Assigned task:
Copy each line from the listing below where the word "film" shows up.

Listed records:
Calculated properties

## ordered Mg0.5Cd0.5Zn2P2 [C2/m]
PET-OMat-S (machine-learned potential) results
G_VRH: 25.49 GPa
aggregate Young's modulus Y (VRH): 67.91 GPa
maximum zone-centre vibrational frequency of the computational cell: 299.3 cm-1
mixing energy relative to MgZn2P2 and CdZn2P2 in the P-3m1 structure: 5.095 meV atom⁻¹
Poisson's ratio (Voigt–Reuss–Hill average): 0.332
longitudinal acoustic velocity (polycrystalline average): 4.618 km/s

## IrCu [C2/m]
HSE06 results
computed E_g: 0.00 eV

## ordered Mg0.625Zn0.375O [P2/m], neutral O monovacancy (V_O) (site 4 of 4), 32-atom cell
B1WC results
computed largest energy gap near the Fermi level: 2.604 eV
computed energy gap between occupied and unoccupied states: 2.604 eV

## SnSiTe3 [P-31m]
r²SCAN+rVV10 results
density of states within about 0.4 eV of the Fermi energy: 0.332 states/eV per atom

## Hf5Zr2C3N4 [Cm]
AM05 results
density of states within about 0.4 eV of the Fermi energy: 0.243 states/eV per atom

## ordered Hf2CoNiSi0.5Ge3.5 [Cm]
r2SCAN results
density of states within about 0.4 eV of the Fermi energy: 0.404 states/eV per atom
mixing energy relative to Hf2CoNiSi4 and Hf2CoNiGe4 in the Pm structure: 7.673 meV atom⁻¹

## Ru4Co7Ni [P3m1]
PBEsol results
formation energy per atom: 0.12 eV per atom

## Ba3Sr2Al5Sn [P-6m2]
HSE03 results
remark: doubtful
density of states within about 0.4 eV of the Fermi energy: 0.347 states/eV per atom

## Y3Sc5N8 [Pm], neutral Y-on-Sc antisite defect (Y_Sc) (site 3 of 5), 32-atom cell, from the pure elements
r2SCAN results
ΔE_f: 0.55 eV

## MgYPd4Sn2 [R-3m]
HSE06 results
computed E_g: 0.00 eV

## MgPtPd4 [Cmmm], (100) surface, 5.9 Å film
HSE06 results
remark: doubtful: it includes the strain energy of another functional's geometry
surface energy per unit area: 1.56 J m-2

## BeHg2ZnSeTe3 [Pm]
PBEsol results
bulk modulus: 49 GPa

## Cs4IrO4 [C2/m], (0 1 0) slab, 13.3 Å film
HSE06 results
computed E_g: 1.89 eV

## Hf5Fe4Al [P4/mmm], Zr substitutional on Hf (Zr_Hf) (site 1 of 3), 1 in 20
PBEsol+DMFT results
highest long-lived on-site d-electron moment in the paramagnetic (PM) phase: 0.491 μ_B
highest instantaneous on-site magnetic moment of the d electrons: 1.721 μ_B

## Ti2CSb [R-3m], (11-20) slab, 4.8 Å film
HISS results
workfunction: 4.18 eV

## Ru4NiAl5 [C2/m]
r²SCAN+rVV10 results
remark: doubtful: it includes the strain energy of another functional's geometry
formation energy per atom: -0.74 eV per atom

## BaCuBSe3 [C2/m], (0 0 1) slab, 7.1 Å film
HSE06 results
computed E_g: 1.97 eV

## Mg2TaN3 [C2/c]
HSEsol results
m_e*: 0.57 mₑ

## BaAgSn [P4/nmm], (1 0 0) slab, 9.7 Å film
HSE06 results
remark: doubtful: it includes the strain energy of another functional's geometry
surface energy per unit area: 0.56 J m-2

## ordered Mg0.5Zn0.5Ni2 [F-43m], Ag substitutional on Zn (Ag_Zn), 1 in 4
r2SCAN results
substitution energy: 0.44 eV

## Au3In3S3Te2Se [Cm]
PBEsol results
density of states within about 0.4 eV of the Fermi energy: 0.310 states/eV per atom
maximum zone-centre vibrational frequency of the computational cell: 216.7 cm-1
mixing energy relative to AuInSTe and AuInSSe in the R3m structure: 2.942 meV atom⁻¹

## NiPSe3 [C2/m], Ge substituting for P, 1 in 6
rVV10 results
remark: not the ground state; doubtful: the moment doesn't fit the electron count, so bands are partly filled on this k-mesh
density of states within about 0.4 eV of the Fermi energy: 0.516 states/eV per atom
near-E_F spin polarization: 10.12 %
M_tot per cell: 8.209 μ_B
largest single-site spin moment (m_max): 0.879 μ_B

## TiPdAl [P63/mmc], neutral Ti-on-Pd antisite defect (Ti_Pd), 36-atom cell
r2SCAN results
average outward breathing displacement of the defect's nearest neighbours: 0.036 Å
maximum host-atom displacement: 0.157 Å

## NiNbO4 [C2/m], (0 0 1) slab, 12.2 Å film
HSE06 results
net spin moment: 0.17 Bohr magnetons per atom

MgSnO2 (magnesium tin oxide) (No. 99); MACE-MPA-0+D3(BJ) (machine-learned potential); cell volume per atom 17.1 A^3/atom
matlockite (PbFCl), -2.25% biaxial strain parallel to (001), zero out-of-plane strain; DFT (PBEsol); lowest Γ-point phonon frequency excluding acoustic modes (imaginary reported as negative) 50.92 cm-1
Os3Ga intermetallic (No. 194); DFT (PBE); theoretical band gap 0.00 eV
KSbS2 (No. 166), lattice fixed to that of KYS2; PET-MAD-S 1.6+D3(BJ) (machine-learned potential); bulk modulus 44 GPa
GaAlAs2 (gallium aluminum arsenide) (No. 160), lattice fixed to that of GaAlP2; DFT-LDA (remark: doubtful: the gap is so narrow that the bands may be crossed or inverted); theoretical band gap 0.05 eV
PdCo7 intermetallic (No. 69); PET-OMat-S (machine-learned potential); cell volume per atom 11.5 A^3/atom
Mg10AlAs (magnesium aluminum arsenide) (No. 38), +2.4% [010] uniaxial strain; DFT (PBEsol) (remark: doubtful); energy relative to the unstrained structure 2.025 meV per atom
BeZnTe2 (beryllium zinc telluride) (No. 115); DFT (PBEsol); calculated density 5.503 g/cm3; mean NN distance 2.494 Å; cell length a 4.116 Å; lattice parameter c 5.870 Å; average Be-site bond length (4 nearest neighbors) 2.459 Å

PBEsol+D3(BJ) run on rhombohedral Lu2O3 (space group R3m, #160) finished: volume = 13.8 Å^3/atom [experiment: Lu2O3 (I213): volume 14.02 Å³/atom (diffraction)]
r2SCAN meta-GGA run on orthorhombic AuMn2TiO4 (space group Pmmm, #47) finished: DOS within ~0.2 eV of EF = 0.206 states/eV per atom, spin polarization around the Fermi energy = -71.63 %, largest on-site spin moment = 4.412 μB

Calculated properties

Calculations on N_i in wurtzite aluminum nitride (charge 0, spin 1/2, about Cs symmetry, nucleus: Al with 4 N at 1.87 to 1.90 Å, 4.44 Å from the atom with the most spin, mean of 2 alike) with PBEsol on HSE06 geometries yield a ²⁷Al quadrupolar coupling constant of 2.34 MHz and a Voronoi spin population of the atom of 0.003 electrons.

Calculations on Fe_i in alpha-alumina (R-3c, No. 167) (charge +3, spin 1/2, about Ci symmetry, nucleus: Al with 6 O at 1.80 to 2.10 Å, 2.85 Å from the atom with the most spin, mean of 2 alike, the higher in isotropic coupling's size of 2 such) with PBEsol on HSE06 geometries yield a ²⁷Al quadrupolar coupling constant of -2.96 MHz and a Voronoi spin population of the atom of 0.003 electrons.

First-principles data

Crystal  Symmetry  System  experiment  Functional  Remark  Magnetic moment per atom [μ_B/atom]
Nd-Ni-Ga compound Nd2Ni2Ga  Immm  -  -  LDA+U+SOC  -  1.23
Cr-Co-Zn compound Cr3Co4Zn  R-3m  -  -  r2SCAN  -  1.02
Mo-Ru-Co compound Mo6RuCo  Pm-3  -  -  HSE06  -  0.52
yttrium molybdenum niobium silicide (Y2MoNbSi2)  P-4m2  -  -  optB88-vdW  -  0.00
D019 Fe3Sn  P63/mmc  uniaxially strained by +1% along [1-100]  unstrained Fe3Sn (P63/mmc): saturation moment per atom = 1.7 μB (single crystal, 2 K, SQUID magnetometry)  r2SCAN  -  2.00
manganese gold carbide (Mn2AuC)  C2/m  -  -  PBEsol  -  1.16
cadmium manganese sulfide (Cd2MnS3)  P63mc  biaxially strained by +1% in the (11-20) plane  -  r²SCAN+rVV10  not the ground state  0.83
V4Se3S5  Cm  -  -  HSE06+D3(BJ)  -  0.35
| formula | case | theory | remark | shortest bond length between an F atom of the adsorbate and an Hf atom of the surface [angstrom] | shortest bond length between an C atom of the adsorbate and an O atom of the surface [angstrom] | shortest H···F hydrogen-bond distance (surface O-H donor) [angstrom] | largest Δr(C–F) upon adsorption [angstrom] |
|---|---|---|---|---|---|---|---|
| CF3 adsorbed on hydroxylated monoclinic HfO2(-111), with 2.3 terminal OH and 2.3 bridging OH per nm² | coverage 0.76 per nm², intact | r²SCAN+rVV10 | a bond of the surface opens | 2.35 | 1.26 | 2.18 | 0.141 |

Solution:
## MgPtPd4 [Cmmm], (100) surface, 5.9 Å film
## Cs4IrO4 [C2/m], (0 1 0) slab, 13.3 Å film
## Ti2CSb [R-3m], (11-20) slab, 4.8 Å film
## BaCuBSe3 [C2/m], (0 0 1) slab, 7.1 Å film
## BaAgSn [P4/nmm], (1 0 0) slab, 9.7 Å film
## NiNbO4 [C2/m], (0 0 1) slab, 12.2 Å film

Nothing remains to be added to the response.